The Securities and Exchange Board of India (SEBI), on 10th August, 2016, increased the additional exposure limits provided for housing finance companies (HFCs) in the financial services sector to debt-oriented mutual fund schemes from 5% to 10%. The existing norms require debt mutual fund schemes to cap their investments at 25% of the net assets of the scheme in a single sector except for the financial services sector, wherein additional exposure can be taken for HFCs. With this change in regulation, total exposure cap to the financial services sector (including the housing finance segment) stands at 35%.
The total asset under debt-oriented mutual funds was around Rs. 9.7 trillion as on July 2016; increase in exposure limit by 5% will give headroom of Rs. 500 billion worth of investments in the housing finance segment. Karthik Srinivasan, Senior Vice President and Co Head-Financial Sector Ratings, ICRA Limited, said: “Factoring in an estimated credit growth of 20-22% in FY2017, and the re-financing requirements, we estimate that HFCs would need to mobilise a total debt of ~Rs. 2.2 – 2.6 trillion during FY2017. With the change in guidelines, debt market instruments could have a higher share in the incremental funds raised by HFCs.”

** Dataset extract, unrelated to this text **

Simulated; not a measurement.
{"material": "Ga0.75Sc0.25N with In on 8.33% of the cation sites, stress-free", "wanted": "its permittivity, stiffness and piezoelectric constants", "series": ["Wurtzites with 4 In on cation sites, in a cell of 48 formula units, stress-free: the host changes", "Ga0.75Sc0.25N with 4 X on cation sites, in a cell of 48 formula units, stress-free: the element X changes", "Ga0.75Sc0.25N with n In on cation sites, in a cell of 48 formula units, stress-free: the number n changes"], "method": "Plane-wave PAW DFT in our DFT code, at 0 K, in a neutral periodic cell of 48 formula units, Ga32Sc12In4N48, with a smooth cutoff centred at 570 eV (510 in HSE06). Structures were searched with the learned potential PET-MAD, and relaxed on the forces of r²SCAN+rVV10. The cations are in one fixed quasi-random arrangement. The cell's a and c are relaxed, and it keeps its hexagonal shape. Values in r²SCAN, PBEsol, LDA and HSE06 are each relaxed again in that functional, on its own lattice. Gaps are between the last filled and the first empty level on four k-points that include Γ, after a search for lower electronic states. Optical permittivities and Born charges are by perturbation theory, on k-points that our DFT code refines. The ions' harmonic response, the stiffness and the Berry phases are by finite differences on a shifted 2×2×2 k-mesh, and in HSE06 on those four points.", "definitions": "Permittivities are relative and at fixed strain, stiffnesses are at fixed field, and piezoelectric constants are the proper ones. All are those of one domain, with no part from moving walls, hopping defects or a change of phase. Axis 3 is c, from a cation to the anion that it bonds along c, and the tensors are averaged about it. d33f = e33/C33 and e31f = e31 − e33·C13/C33 are a clamped film's, kt² = e33²/(e33² + ε₀·ε33·C33), and the sound speed is the longitudinal one at open circuit. The effective polar frequency is that at which one vibration with all the Born charges' strength would give the ions' part of the permittivity. The shifts are means along axis 3, for a field or a strain along it, and linearity is tested only there. Coordinations are Hoppe's effective ones.", "known_errors": ["Mean errors of r²SCAN+rVV10 against measurements at room temperature, with marks that were set beforehand: undoped wurtzites' stiffness, 5% on 15 values (mark 10%); undoped wurtzites' piezoelectric constants, 17% on 6 values (mark 20%); undoped wurtzites' static permittivity, 8% on 5 values (mark 15%); d33 in wurtzite alloys other than AlScN, 57% on 4 values (mark 30%), which misses; their gain in d33, 37% on 6 changes with doping (mark 50%); wurtzites' optical permittivity, 12% on 11 values (mark 10%) and 37% on 5 changes with doping (mark 50%), which misses.", "For GaN alone, the sizes were off by these amounts: static permittivity +0 to +1% (2 values); stiffness −2 to +5% (5 values); optical permittivity +1% (1 value).", "Most alloys' measured values are films' or resonators', and laboratories differ by up to about half, so that error may not all be the method's. Strained films, GaN's piezoelectric constants and hosts other than AlN, GaN and ZnO weren't checked against measurements.", "Against denser k-meshes, in three alloys, the semilocal permittivities, stiffnesses and e33 moved by 0.2% at most, and the shears' e by under 2%.", "In 8 polar cells VASP, along our DFT code's patterns of shifts, differed on average by 12.6% in the ions' part of ε33, 1.2% in e33 and 0.3% in C33.", "In 12 nitride alloys, the standard deviation between two or three quasi-random arrangements was 0 to 8% in e33, 1 to 12% in d33f and 0 to 5% in ε33.", "In 48 random cases, two searches for the structures ended over 2 meV per formula unit apart in 9 of 158 phases, so a lower form may remain."], "phases": {"wurtzite": {"static_permittivity_33": {"r²SCAN+rVV10": 12.71, "r²SCAN": 12.78, "PBEsol": 13.44, "LDA": 13.03, "HSE06": 12.29}, "static_permittivity_11": {"r²SCAN+rVV10": 10.57, "r²SCAN": 10.65, "PBEsol": 11.19, "LDA": 10.85, "HSE06": 10.21}, "optical_permittivity_33": {"r²SCAN+rVV10": 5.96, "r²SCAN": 5.94, "PBEsol": 6.5, "LDA": 6.37, "HSE06": 5.54}, "optical_permittivity_11": {"r²SCAN+rVV10": 5.78, "r²SCAN": 5.77, "PBEsol": 6.28, "LDA": 6.16, "HSE06": 5.39}, "e33_C_per_m2": {"r²SCAN+rVV10": 1.54, "r²SCAN": 1.44, "PBEsol": 1.48, "LDA": 1.58, "HSE06": 1.46}, "e31_C_per_m2": {"r²SCAN+rVV10": -0.53, "r²SCAN": -0.49, "PBEsol": -0.51, "LDA": -0.55, "HSE06": -0.5}, "e15_C_per_m2": {"r²SCAN+rVV10": -0.29, "r²SCAN": -0.27, "PBEsol": -0.28, "LDA": -0.31, "HSE06": -0.27}, "d33_pm_per_V": {"r²SCAN+rVV10": 9.5, "r²SCAN": 8.8, "PBEsol": 9.7, "LDA": 10.0, "HSE06": 8.6}, "d31_pm_per_V": {"r²SCAN+rVV10": -3.9, "r²SCAN": -3.6, "PBEsol": -4.0, "LDA": -4.1, "HSE06": -3.5}, "d15_pm_per_V": {"r²SCAN+rVV10": -3.8, "r²SCAN": -3.5, "PBEsol": -3.9, "LDA": -4.1, "HSE06": -3.4}, "d33f_pm_per_V": {"r²SCAN+rVV10": 5.94, "r²SCAN": 5.59, "PBEsol": 6.04, "LDA": 6.12, "HSE06": 5.54}, "e31f_C_per_m2": {"r²SCAN+rVV10": -1.24, "r²SCAN": -1.14, "PBEsol": -1.2, "LDA": -1.3, "HSE06": -1.14}, "thickness_coupling_kt2_percent": {"r²SCAN+rVV10": 7.5, "r²SCAN": 6.7, "PBEsol": 7.0, "LDA": 7.7, "HSE06": 6.9}, "C33_GPa": {"r²SCAN+rVV10": 258, "r²SCAN": 259, "PBEsol": 246, "LDA": 259, "HSE06": 263}, "C11_GPa": {"r²SCAN+rVV10": 289, "r²SCAN": 287, "PBEsol": 274, "LDA": 290, "HSE06": 295}, "C12_GPa": {"r²SCAN+rVV10": 139, "r²SCAN": 134, "PBEsol": 132, "LDA": 143, "HSE06": 135}, "C13_GPa": {"r²SCAN+rVV10": 119, "r²SCAN": 115, "PBEsol": 114, "LDA": 123, "HSE06": 116}, "C44_GPa": {"r²SCAN+rVV10": 76, "r²SCAN": 77, "PBEsol": 72, "LDA": 74, "HSE06": 80}, "sound_speed_along_c_km_per_s": {"r²SCAN+rVV10": 7.14, "r²SCAN": 7.13, "PBEsol": 6.95, "LDA": 7.06, "HSE06": 7.2}, "gap_eV": {"r²SCAN+rVV10": 2.53, "r²SCAN": 2.53, "PBEsol": 2.11, "LDA": 2.3, "HSE06": 3.31}, "lattice_constants_A": {"r²SCAN+rVV10": [3.295, 5.239], "r²SCAN": [3.302, 5.253], "PBEsol": [3.296, 5.243], "LDA": [3.266, 5.195], "HSE06": [3.301, 5.247]}, "what_explains_them_in_r²SCAN+rVV10": {"c_over_a": 1.59, "mean_u": 0.3834, "least_and_most_buckling_of_a_column_A": [0.48, 0.69], "volume_per_cation_site_A3": 24.63, "density_g_per_cm3": 5.481, "by_element": {"Ga": {"coordination": 4.0, "bond_A": 1.959, "bader_charge_e": 1.65, "born_charge_11_33_e": [2.7, 2.8], "shift_against_N_pm_per_MV_per_cm": 0.26, "shift_against_N_pm_per_percent_of_strain": 0.78}, "In": {"coordination": 4.0, "bond_A": 2.127, "bader_charge_e": 1.55, "born_charge_11_33_e": [2.75, 2.93], "shift_against_N_pm_per_MV_per_cm": 0.35, "shift_against_N_pm_per_percent_of_strain": 1.55}, "Sc": {"coordination": 4.0, "bond_A": 2.08, "bader_charge_e": 1.9, "born_charge_11_33_e": [3.01, 3.3], "shift_against_N_pm_per_MV_per_cm": 0.42, "shift_against_N_pm_per_percent_of_strain": 2.31}, "N": {"coordination": 3.9, "bond_A": 1.992, "bader_charge_e": -1.7, "born_charge_11_33_e": [-2.79, -2.93]}}, "effective_polar_frequency_11_33_per_cm": [533, 474], "ions'_part_of_the_permittivity_33": {"linear": 6.76, "between fields of ±1 MV/cm": 6.76}, "with_the_ions_clamped": {"e33_C_per_m2": -0.87, "C33_GPa": 372}, "ions'_part_of_e33_C_per_m2": {"linear": 2.41, "between strains of ±0.5%": 2.41}}}}, "changes": {"from": "GaN with Sc on 25% of the cation sites, stress-free", "the wurtzite phase's static permittivity along c": {"r²SCAN+rVV10": 0.21, "r²SCAN": 0.21, "PBEsol": 0.23, "LDA": 0.21, "HSE06": 0.16, "methods_agree_on_the_sign": "yes"}, "the wurtzite phase's e33, in C/m²": {"r²SCAN+rVV10": 0.02, "r²SCAN": 0.01, "PBEsol": 0.0, "LDA": 0.0, "HSE06": 0.01, "methods_agree_on_the_sign": "too close to tell"}, "the wurtzite phase's d33 with its plane clamped, in pm/V": {"r²SCAN+rVV10": 0.3, "r²SCAN": 0.29, "PBEsol": 0.26, "LDA": 0.25, "HSE06": 0.21, "methods_agree_on_the_sign": "yes"}, "the wurtzite phase's thickness coupling kt², in %": {"r²SCAN+rVV10": 0.3, "r²SCAN": 0.3, "PBEsol": 0.2, "LDA": 0.2, "HSE06": 0.2, "methods_agree_on_the_sign": "yes"}, "the wurtzite phase's C33, in GPa": {"r²SCAN+rVV10": -11, "r²SCAN": -11, "PBEsol": -10, "LDA": -10, "HSE06": -10, "methods_agree_on_the_sign": "yes"}}, "r²SCAN+rVV10_structure_of_the_wurtzite_phase": {"cell_A": [[9.885, 0.0, 0.0], [0.0, 11.414, 0.0], [0.0, 0.0, 10.478]], "fractional_positions": {"Ga": "0.0004 0.0023 0.9996; 0.1633 0.2485 0.0054; 0.9995 0.1621 0.2512; 0.1643 0.4088 0.2514; 0.9948 0.9994 0.5007; 0.1570 0.2490 0.4984; 0.9966 0.1603 0.7510; 0.0016 0.4965 0.0047; 0.1604 0.9211 0.2547; 0.9967 0.4998 0.5014; 0.1606 0.7533 0.5085; 0.9926 0.6694 0.7496; 0.1616 0.9194 0.7474; 0.3327 0.1717 0.2592; 0.5018 0.4098 0.2594; 0.5074 0.2475 0.5014; 0.3320 0.4977 0.0123; 0.4997 0.7541 0.9972; 0.5057 0.9216 0.2538; 0.5070 0.7534 0.5026; 0.5016 0.9164 0.7466; 0.8379 0.2426 0.0036; 0.6670 0.1623 0.2553; 0.6721 0.9980 0.5025; 0.8340 0.2448 0.5004; 0.6721 0.1607 0.7481; 0.8352 0.7543 0.9960; 0.8341 0.9226 0.2512; 0.6719 0.5030 0.5028; 0.8337 0.7526 0.5049; 0.6717 0.6771 0.7482; 0.8378 0.9171 0.7488", "In": "0.1666 0.4149 0.7535; 0.0010 0.6712 0.2512; 0.8349 0.4126 0.7491; 0.6656 0.5047 0.9985", "Sc": "0.1595 0.7508 0.9873; 0.3277 0.0001 0.0081; 0.4999 0.2506 0.0012; 0.3329 0.9965 0.4841; 0.3306 0.1605 0.7413; 0.5025 0.4166 0.7407; 0.3338 0.6745 0.2441; 0.3311 0.4998 0.4837; 0.3379 0.6699 0.7445; 0.6713 0.9967 0.9940; 0.8331 0.4093 0.2508; 0.6664 0.6737 0.2497", "N": "0.9999 0.0016 0.1886; 0.1647 0.2449 0.1937; 0.9971 0.1623 0.4377; 0.1514 0.4106 0.4381; 0.9983 0.9996 0.6874; 0.1526 0.2406 0.6831; 0.0013 0.1661 0.9401; 0.1676 0.4156 0.9576; 0.0078 0.4936 0.1892; 0.1698 0.7666 0.1829; 0.9984 0.6667 0.4542; 0.1504 0.9123 0.4404; 0.0007 0.5124 0.6848; 0.1558 0.7549 0.6984; 0.9853 0.6563 0.9378; 0.1581 0.9242 0.9332; 0.3328 0.0042 0.2149; 0.5013 0.2466 0.2022; 0.3321 0.1789 0.4474; 0.5137 0.4118 0.4473; 0.3323 0.9866 0.6848; 0.5114 0.2405 0.6880; 0.3243 0.1696 0.9414; 0.4859 0.4196 0.9389; 0.3336 0.4899 0.2052; 0.5008 0.7648 0.1832; 0.3326 0.6819 0.4470; 0.5156 0.9134 0.4394; 0.3360 0.5025 0.6779; 0.5121 0.7568 0.6874; 0.3396 0.6606 0.9493; 0.4949 0.9137 0.9333; 0.6674 0.0021 0.1942; 0.8329 0.2354 0.1904; 0.6695 0.1624 0.4424; 0.8331 0.4135 0.4518; 0.6699 0.9968 0.6922; 0.8347 0.2350 0.6855; 0.6760 0.1696 0.9345; 0.8445 0.4065 0.9546; 0.6576 0.4979 0.2025; 0.8313 0.7649 0.1813; 0.6706 0.6678 0.4478; 0.8339 0.9160 0.4399; 0.6672 0.5161 0.6898; 0.8349 0.7558 0.6906; 0.6676 0.6829 0.9363; 0.8468 0.9145 0.9344"}}, "run_times": ["one phase's search with PET-MAD, and its r²SCAN+rVV10 relaxations in our DFT code, 2 runs (96 atoms): 142 to 181 s each on 8 vCPUs (AMD EPYC).", "r²SCAN+rVV10 relaxations and responses to fields and strains, for 1 phase, in our DFT code (96 atoms): 144 s on one H200.", "the phases relaxed again in r²SCAN, in our DFT code, with steps from PET-MAD (96 atoms): 63 s on 8 vCPUs (Intel Xeon).", "r²SCAN relaxations and responses to fields and strains, for 1 phase, in our DFT code (96 atoms): 80 s on one H200.", "the phases relaxed again in PBEsol, in our DFT code, with steps from PET-MAD (96 atoms): 55 s on 8 vCPUs (AMD EPYC).", "PBEsol relaxations and responses to fields and strains, for 1 phase, in our DFT code (96 atoms): 77 s on one H200.", "the phases relaxed again in LDA, in our DFT code, with steps from PET-MAD (96 atoms): 63 s on 8 vCPUs (AMD EPYC).", "LDA relaxations and responses to fields and strains, for 1 phase, in our DFT code (96 atoms): 81 s on one H200.", "HSE06 relaxations and responses to fields and strains, for 1 phase, in our DFT code (96 atoms): 232 s on one H200."]}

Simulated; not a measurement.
{"title": "Ordered monolayers of R–NH₂ (R = 1H,1H,2H,2H-perfluorodecyl) on bare Cu₂O(111)", "method": "Plane-wave PAW DFT in VASP 6.6.1, at 0 K with no vibrations. rev-vdW-DF2 relaxed the structures, and r²SCAN+rVV10, optB88-vdW and BEEF-vdW are single points on those. The three vdW-DFs use VASP's recommended PAW datasets at 500 eV, and r²SCAN+rVV10 harder ones at 600 eV. The single points have real-space projectors, a dipole correction and on a metal a finer mesh of k-points than the relaxations. Smearing is Gaussian, of 0.15 eV on a metal and otherwise 0.03, and energies are extrapolated to none. At each density, rigid molecules with extended chains were packed from random starts, the learned potential PET-MAD-S with D3 relaxed and varied the best of those, and DFT relaxed the lowest few. The free molecule is the lowest of up to four conformers, with its chain extended. A second search on the potential began from the lowest arrangements of the heads and their protons that it had found with ethyl tails.", "known_errors": "This kind of calculation missed our marks against measured monolayers, each of which was compared at its measured density, or else at the one with the lowest energy per molecule. For 30 layers the change of work function was off by 0.5 to 0.6 eV (65 to 83%, by the functional), mostly too negative, which is about as poor as guessing one value. Only 7 of those were measured from a clean face, and there rev-vdW-DF2 was off by 0.4 eV (54%). The tilts of 20 were 24° (121%) too large, the thicknesses of 10 were off by 20%, and the densities of 15 by 18%, both mostly too small. The energies are unchecked. A second, harder search of 55 random layers found a packing over 0.1 eV lower for 3 of them, by up to 0.3 eV (16%). It moved their changes of work function, which depend strongly on the packing, by about 0.14 eV (12%) on average, and by up to 1.6 eV. Finer k-points moved 16 layers' energies by at most 0.02 eV (0.3% on average). The layer is a perfect crystal with at most three molecules in its cell, on a flat face. So small a cell can space the heads unevenly, which overstates a layer's crowding. A real layer has disordered chains, domains and pinholes, and may rebuild the face, as thiolates do on Cu, Ag and Au by binding adatoms. The search started from the stated form of the head, with acidic protons free to move, so another form may be lower. No barrier to forming the layer, or to its falling apart, was calculated. The energies leave out the entropy that a gas loses on binding, and any solvent, so they don't by themselves say which density forms. The warning on FFT grids among its runs is for a grid about 1% coarser than VASP asks. Clean slabs' energies with and without it agree within 0.01 eV.", "face": {"name": "bare Cu₂O(111)", "made": "The slab was cut from the bulk crystal, with 4 trilayers, of which the lowest 2 are held. Its back is bare and relaxed. It keeps the lattice constants of r²SCAN+rVV10, and was relaxed again in each layer's own cell.", "caveat": "This is the stoichiometric face, whose singly bonded Cu have sunk sideways, 1.6 Å from their sites, and move easily. A face without them may be more stable, and wasn't tried."}, "molecule": {"formula": "C₁₀H₆F₁₇N", "smiles": "NCCC(F)(F)C(F)(F)C(F)(F)C(F)(F)C(F)(F)C(F)(F)C(F)(F)C(F)(F)F", "R": "1H,1H,2H,2H-perfluorodecyl"}, "equation": "R–NH₂ → RNH₂*", "notation": "* marks what is on the face, and a negative energy is downhill from the clean face and the gas. A tilt is from the face's normal, and the thickness runs from the clean face's highest atom to the molecules' highest, both other than H. The change of work function is that of the vacuum level over the face, against that under the slab. It leaves out band bending.", "layers": [{"molecules_per_nm²": 3.23, "area_per_molecule_Å²": 31.0, "molecules_in_the_cell": 1, "k_points": "3×3", "energy_of_the_equation_per_molecule_eV": {"rev-vdW-DF2": -2.3, "r²SCAN+rVV10": -2.57, "optB88-vdW": -2.86, "BEEF-vdW": -2.28}, "energy_per_area_in_rev-vdW-DF2_eV_per_nm²": -7.4, "change_of_work_function_eV": {"rev-vdW-DF2": -1.77, "r²SCAN+rVV10": -1.81, "optB88-vdW": -1.79, "BEEF-vdW": -1.72}, "tilt_of_each_tail_degrees": [38], "thickness_Å": 12.2, "gauche_bonds_within_the_cell's_tails": 0, "each_molecule's_bonds_to_the_face_Å": ["N–Cu 1.95"], "packings_relaxed_with_the_potential": 222, "DFT's_other_packings_above_it_eV_per_molecule": [0.0, 0.04], "notes_on_the_results": {"doubts": ["One of the face's Cu has moved by 1.4 Å under the layer, and the values include that change of the face."]}}, {"molecules_per_nm²": 2.15, "area_per_molecule_Å²": 46.5, "molecules_in_the_cell": 2, "k_points": "2×2", "energy_of_the_equation_per_molecule_eV": {"rev-vdW-DF2": -2.25, "r²SCAN+rVV10": -2.57, "optB88-vdW": -2.81, "BEEF-vdW": -2.13}, "energy_per_area_in_rev-vdW-DF2_eV_per_nm²": -4.8, "change_of_work_function_eV": {"rev-vdW-DF2": -1.23, "r²SCAN+rVV10": -1.26, "optB88-vdW": -1.24, "BEEF-vdW": -1.2}, "tilt_of_each_tail_degrees": [62, 59], "thickness_Å": 8.5, "gauche_bonds_within_the_cell's_tails": 0, "each_molecule's_bonds_to_the_face_Å": ["N–Cu 1.94", "N–Cu 1.94"], "packings_relaxed_with_the_potential": 236, "DFT's_other_packings_above_it_eV_per_molecule": [0.0, 0.1], "notes_on_the_results": {"doubts": ["One of the face's Cu has moved by 1.6 Å under the layer, and the values include that change of the face."]}}, {"molecules_per_nm²": 1.61, "area_per_molecule_Å²": 62.0, "molecules_in_the_cell": 1, "k_points": "2×3", "energy_of_the_equation_per_molecule_eV": {"rev-vdW-DF2": -2.39, "r²SCAN+rVV10": -2.73, "optB88-vdW": -2.88, "BEEF-vdW": -2.19}, "energy_per_area_in_rev-vdW-DF2_eV_per_nm²": -3.9, "change_of_work_function_eV": {"rev-vdW-DF2": -0.96, "r²SCAN+rVV10": -0.98, "optB88-vdW": -0.97, "BEEF-vdW": -0.92}, "tilt_of_each_tail_degrees": [71], "thickness_Å": 7.2, "gauche_bonds_within_the_cell's_tails": 0, "each_molecule's_bonds_to_the_face_Å": ["N–Cu 1.93"], "packings_relaxed_with_the_potential": 236, "DFT's_other_packings_above_it_eV_per_molecule": [0.06, 0.06], "doubts": ["Some of these results are doubtful; see the notes after them."], "notes_on_the_results": {"doubts": ["One of the face's Cu has moved by 0.9 Å under the layer, and the values include that change of the face.", "With the molecules taken off, the slab relaxed to a form 0.09 eV a cell below the prepared one, and the values count from that."]}}], "between_the_densities": {"molecules_per_nm²_with_the_lowest_energy_per_molecule": {"rev-vdW-DF2": 1.61, "r²SCAN+rVV10": 1.61, "optB88-vdW": 1.61, "BEEF-vdW": 3.23}, "one_density_is_within_0.05_eV_of_the_lowest_in_every_method": false, "energy_of_each_added_molecule_eV": {"from 1.61 to 2.15 per nm²": {"rev-vdW-DF2": -1.8, "r²SCAN+rVV10": -2.1, "optB88-vdW": -2.6, "BEEF-vdW": -1.9}, "from 2.15 to 3.23 per nm²": {"rev-vdW-DF2": -2.4, "r²SCAN+rVV10": -2.6, "optB88-vdW": -3.0, "BEEF-vdW": -2.6}}, "note": "An added molecule's energy is a small difference between two layers, which magnifies their errors several times."}, "structure_of_one_layer": {"molecules_per_nm²": 3.23, "cell_Å": [[2.991, -5.181, 0.0], [2.991, 5.181, 0.0], [0.0, 0.0, 42.0]], "atoms_Å": ["O 3.50 1.74 1.00 held", "Cu 0.98 -0.50 2.22 held", "Cu 2.12 2.66 1.72 held", "Cu 1.95 -2.58 1.63 held", "Cu 3.38 0.08 1.69 held", "O 3.50 -1.71 2.11 held", "O 2.84 -4.79 3.47 held", "Cu 3.04 -1.50 3.91 held", "Cu 4.33 1.22 4.16 held", "Cu 1.33 1.23 4.21 held", "Cu 2.77 3.87 4.25 held", "O 2.84 2.11 4.84 held", "O 2.77 -1.35 5.77", "Cu 2.83 2.08 6.68", "Cu 1.29 -0.48 6.52", "Cu 4.27 -0.50 6.52", "Cu 2.79 -3.06 6.54", "O 5.77 0.38 7.23", "O 2.83 2.07 8.53", "Cu 2.81 5.47 9.09", "Cu 4.25 -2.17 8.94", "Cu 4.42 2.92 8.98", "Cu 2.86 0.25 8.96", "O 2.82 -1.38 9.81", "N 3.11 -5.13 11.00", "C 3.90 -4.05 11.64", "C 4.53 -4.49 12.96", "C 5.52 -3.46 13.46", "F 4.91 -2.22 13.57", "F 6.56 -3.30 12.55", "C 6.16 -3.83 14.83", "F 5.14 -4.13 15.69", "F 6.91 -4.96 14.63", "C 7.07 -2.75 15.51", "F 8.09 -2.45 14.65", "F 6.33 -1.62 15.71", "C 7.69 -3.19 16.89", "F 6.67 -3.57 17.72", "F 8.50 -4.26 16.66", "C 8.52 -2.08 17.62", "F 7.71 -1.01 17.85", "F 9.54 -1.69 16.79", "C 9.14 -2.52 18.99", "F 9.96 -3.59 18.78", "F 8.13 -2.90 19.83", "C 9.97 -1.41 19.72", "F 11.01 -1.03 18.91", "F 9.17 -0.33 19.95", "C 10.59 -1.82 21.10", "F 11.41 -2.89 20.97", "F 11.31 -0.78 21.57", "F 9.62 -2.12 21.99", "H 3.66 -6.01 11.02", "H 2.23 -5.30 11.50", "H 3.24 -3.17 11.76", "H 4.69 -3.77 10.94", "H 3.77 -4.66 13.75", "H 5.08 -5.44 12.82"]}, "run_times": ["rev-vdW-DF2 relaxation of a molecule in VASP, with the learned potential PET-MAD-S choosing the steps, 2 runs (34 atoms): 573 to 950 s each on 32 vCPUs (AMD EPYC, Intel Xeon).", "single points of a molecule in VASP, in rev-vdW-DF2, optB88-vdW, BEEF-vdW (34 atoms): 1,063 s on 32 vCPUs (AMD EPYC).", "single points of a molecule in VASP, in r²SCAN+rVV10 (34 atoms): 461 s on 32 vCPUs (AMD EPYC).", "search over packings with the learned potential PET-MAD-S and D3, 14 runs (34 to 82 atoms): 122 to 739 s each on 16 vCPUs (AMD EPYC, Intel Xeon).", "rev-vdW-DF2 relaxation in VASP, with the learned potential PET-MAD-S choosing the steps, 12 runs (58 to 140 atoms): 1,005 to 8,590 s each on 32 vCPUs (AMD EPYC, Intel Xeon).", "rev-vdW-DF2 relaxation in VASP, with the learned potential PET-MAD-S choosing the steps, 4 runs (24 to 48 atoms): 1,026 to 3,620 s each on 16 vCPUs (AMD EPYC).", "single points in VASP, in rev-vdW-DF2, optB88-vdW, BEEF-vdW, 4 runs (58 to 140 atoms): 537 to 5,541 s each on 32 vCPUs (AMD EPYC).", "single points in VASP, in r²SCAN+rVV10, 6 runs (24 to 140 atoms): 332 to 4,234 s each on 32 vCPUs (AMD EPYC, Intel Xeon).", "single points in VASP, in rev-vdW-DF2, with spin, 3 runs (58 to 140 atoms): 569 to 3,192 s each on 32 vCPUs (AMD EPYC, Intel Xeon).", "single points in VASP, in rev-vdW-DF2, optB88-vdW, BEEF-vdW, 2 runs (24 to 48 atoms): 1,032 to 1,972 s each on 16 vCPUs (AMD EPYC).", "search over packings with the learned potential PET-MAD-S and D3, 7 runs (92 to 140 atoms): 302 to 978 s each on 32 vCPUs (AMD EPYC, Intel Xeon)."]}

A larger part of the incremental funding is expected to be in the form of commercial paper and short-to-medium term NCDs, and thus managing the asset-liability gaps within manageable levels would remain a challenge for HFCs, given the relatively longer tenure of the assets. “Further, given that funding from the debt markets could be at relatively lower rates than bank borrowings, this would lead to moderation in cost of funds for HFCs rated at AA category and above,” Mr. Srinivasan added.